- This event has passed.
Spring 2026 GRASP SFI: Chuning Zhu, University of Washington, “Toward Scalable Robot Learning via World Models”
April 8 @ 3:00 pm - 4:00 pm
This will be a hybrid event with in-person attendance in Levine 307 and virtual attendance on Zoom.
ABSTRACT
As data-driven approaches become the predominant paradigm for robotics, the burden of scaling robot data becomes increasingly transparent. The standard recipe for data-driven robot learning requires teleoperated expert demonstrations on real robots, which are expensive to scale. In this talk, we propose to use world models as a means to pool a vast amount of data from diverse sources for robot learning. The first part of the talk introduces a method for learning from video data by jointly modeling video and action diffusion processes. By utilizing diffusion noise as masking, we can flexibly incorporate action-free Internet videos into policy training, significantly improving its visual generalization.
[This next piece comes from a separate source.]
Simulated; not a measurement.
{"formula": "Zn4B6O13", "space_group": "I-43m", "property": "point defect", "of": {"defect": "interstitial Zn"}, "method": {"name": "r²SCAN supercell at one k-point, searched from several starting structures in PBEsol, corrected for its size, and set against HSE06's band edges", "program": "VASP 6.6.1, with our DFT code for the band edges and the permittivity, and pydefect 0.10.1 for the correction"}, "notes": ["Charges from +2 to 0 were calculated, in a supercell of 92 atoms whose images lie 10.6 Å apart. There, at one mean-value k-point, away from Γ, VASP relaxed seven defect structures with PBEsol, and then, with r²SCAN, the best at each charge that the defect held. A relaxation stops, often at its first step in the second functional, once it is predicted to gain under 4 meV more in the first or 8 meV in the second, and that gain is counted. One that runs out of steps may have up to 50 meV left. The size correction (after Kumagai and Oba) uses a static permittivity of 7.3.", "The remaining notes are on the crystal's structure and ground state.", "The gap in r²SCAN is typically 20 to 30% too narrow, by our tests."], "caution": "Some of these results are doubtful; see the notes after them.", "structure": {"cell": {"a": 7.462}, "sites": [["Zn", "8c", 0.1527, 0.1527, 0.1527], ["B", "12d", 0.25, 0.5, 0], ["O", "2a", 0, 0, 0], ["O", "24g", 0.14, 0.14, 0.4151]], "relaxed_in": "r²SCAN", "starting_structure": "a measured one from the Crystallography Open Database"}, "values": {"host_band_gap_eV": 5.48, "stable_charges": [2, 1, 0], "further_charges_may_be_stable": true, "transition_levels": [{"charges": "+2/+1", "above_valence_band_eV": 3.16, "below_conduction_band_eV": 2.32}, {"charges": "+1/0", "above_valence_band_eV": 3.71, "below_conduction_band_eV": 1.77}], "formation_energy_with_fermi_level_at_valence_band_top_eV": {"+2": -3.37, "+1": -0.21, "0": 3.49}, "formation_energy_with_fermi_level_in_mid_gap_eV": 2.11, "growth_for_these_energies": {"favours_the_defect": "most", "chemical_potentials_from_elements_at_0_K_eV": {"Zn": 0.0}, "in_equilibrium_with": ["elemental Zn"]}, "opposite_growth": {"chemical_potentials_from_elements_at_0_K_eV": {"Zn": -2.55}, "in_equilibrium_with": ["O₂ gas at 1000 K and 1 bar", "solid ZnB₄O₇ from the Materials Project"], "adds_to_formation_energy_eV": 2.55}, "unpaired_electrons": {"+2": 0, "+1": 1, "0": 0}, "capture_of_a_carrier": {"charge_before": 1, "captures": "hole", "zero_phonon_line_eV": 3.16, "relaxation_energy_eV": 1.2, "mean_phonon_energy_meV": 59, "huang_rhys_factor": 20.4, "classical_barrier_to_nonradiative_capture_eV": 0.81, "emission_peak_if_radiative_eV": 1.96, "emission_width_at_300_K_eV": 0.69}}, "ground_state": {"method": "r²SCAN", "program": "our DFT code", "energy_above_hull_meV_per_atom": 0, "magnetic_order": "none"}, "notes_on_the_results": {"notes": ["Aligned by the mean electrostatic potential, HSE06's valence-band top lies 0.92 eV below r²SCAN's, and its conduction-band bottom 0.46 eV above r²SCAN's, whose gap is 4.10 eV with the supercell's settings. Unless it is said below, a deep level stays put while those edges move, so its depth changes by that edge's shift.", "At a charge of +2, it has 4 O at 1.99 to 2.02 Å. At a charge of +1, with one unpaired electron and 52% of the atoms' spin on one Zn and one O, it has 4 O at 2.06 to 2.44 Å. At a charge of 0, it has 3 O at 2.12 Å and 4 Zn at 2.42 to 2.55 Å.", "At a charge of +1 the defect can capture a hole from the valence-band top, which frees 3.16 eV. The atoms then move, by 2.9 amu^½ Å in mass-weighted distance, and give 1.20 eV to phonons, so the emission peaks at 1.96 eV. Of that relaxation, 0.35 eV is the correction for the cell's size, mostly for the ions' polarisation beyond it. The motion and its forces are only those within the cell. By the forces that set off that motion, the phonons' mean energy is 59 meV, and so the Huang–Rhys factor is 20. That makes the band 0.62 eV wide at half its height in the cold, and 0.69 eV at 300 K. The two states' parabolas cross 0.81 eV up, which is the classical barrier to capture without light. Any error in HSE06's gap passes into these energies. Stiff modes rule the phonons' mean energy, so the Huang–Rhys factor is a lower bound. The hole is taken from its band's edge, though by this method it first traps itself in this crystal, by 0.63 eV, which would lower the zero-phonon line by as much. In our tests in GaN, this method's emission peaks were 0.15 to 0.9 eV too low.", "No run was made at a negative charge, since the search stops where PBEsol shows no level of the defect's own for more electrons, so such a state isn't ruled out.", "O₂ is taken as no richer than at 1000 K and 1 bar, and all else is at 0 K. With the Fermi level less than 1.69 eV above the valence-band top its energy is below zero, so it would form until it had pushed the Fermi level back.", "Each charge's spin was chosen at a k-point that splits degenerate levels, and in PBEsol unless another came close there, so a higher one may be the true one. Only its likeliest places were calculated, so a lower one may have been missed. Only the nearest neighbours are listed, so longer bonds may be left out. HSE06 often makes so wide a gap too narrow, by a few tenths of an eV or, in the widest, by over 2 eV, so levels may lie further from one edge or both than is given, and one just inside the true gap may be missed. The edges' error also passes into the formation energies of charged states, and of those with a shallow or localised carrier."], "on_the_method": {"known_error": "This sort of defect wasn't checked systematically, but donors' levels deeper than 0.1 eV were 0.4 eV from measured ones on average, and anion vacancies' 0.6 eV; formation energies were 0.5 eV off for Schottky and Frenkel pairs, nearly all in halides, and a like calculation of neutral oxygen vacancies was 0.8 eV off."}}, "run_times": {"this_property": ["Our DFT code, r²SCAN single point (23 atoms, 4×4×4 k-mesh): 10 s on 4 vCPUs (AMD EPYC).", "Our DFT code, HSE06 single point with band energies (23 atoms, 3×3×3 k-mesh, bands at 1 k-point): 18 s on 16 vCPUs (AMD EPYC).", "Our DFT code, r²SCAN single point with band energies (23 atoms, 5×5×5 k-mesh, bands at 4 k-points): 12 s on 4 vCPUs (AMD EPYC).", "Our DFT code, r²SCAN DFPT Γ-point phonons, permittivity and Born charges with their ground state (23 atoms, 4×4×4 k-mesh, further k-points of its own for the field's response): 81 s on 4 vCPUs (AMD EPYC 9R45).", "pydefect, finite-size charge corrections, 9 runs: 2 to 3 s each on 4 vCPUs, summing to 22 s.", "Its runs, timed or not, include those on the perfect crystal, and any on an element, but not those behind its hull of competing phases."]}}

The second part of the talk explores how world models in semantic space enable robot learning from vision-language data. By casting world modeling as Visual Question Answering (VQA) about the future, we inherit the rich pre-trained knowledge of VLMs and enable versatile planning capabilities. The final part of the talk makes a connection between reasoning and latent world models. Using this principle, we build policies that learns from video data without pixel reconstruction, while enabling adaptive scaling of test-time compute.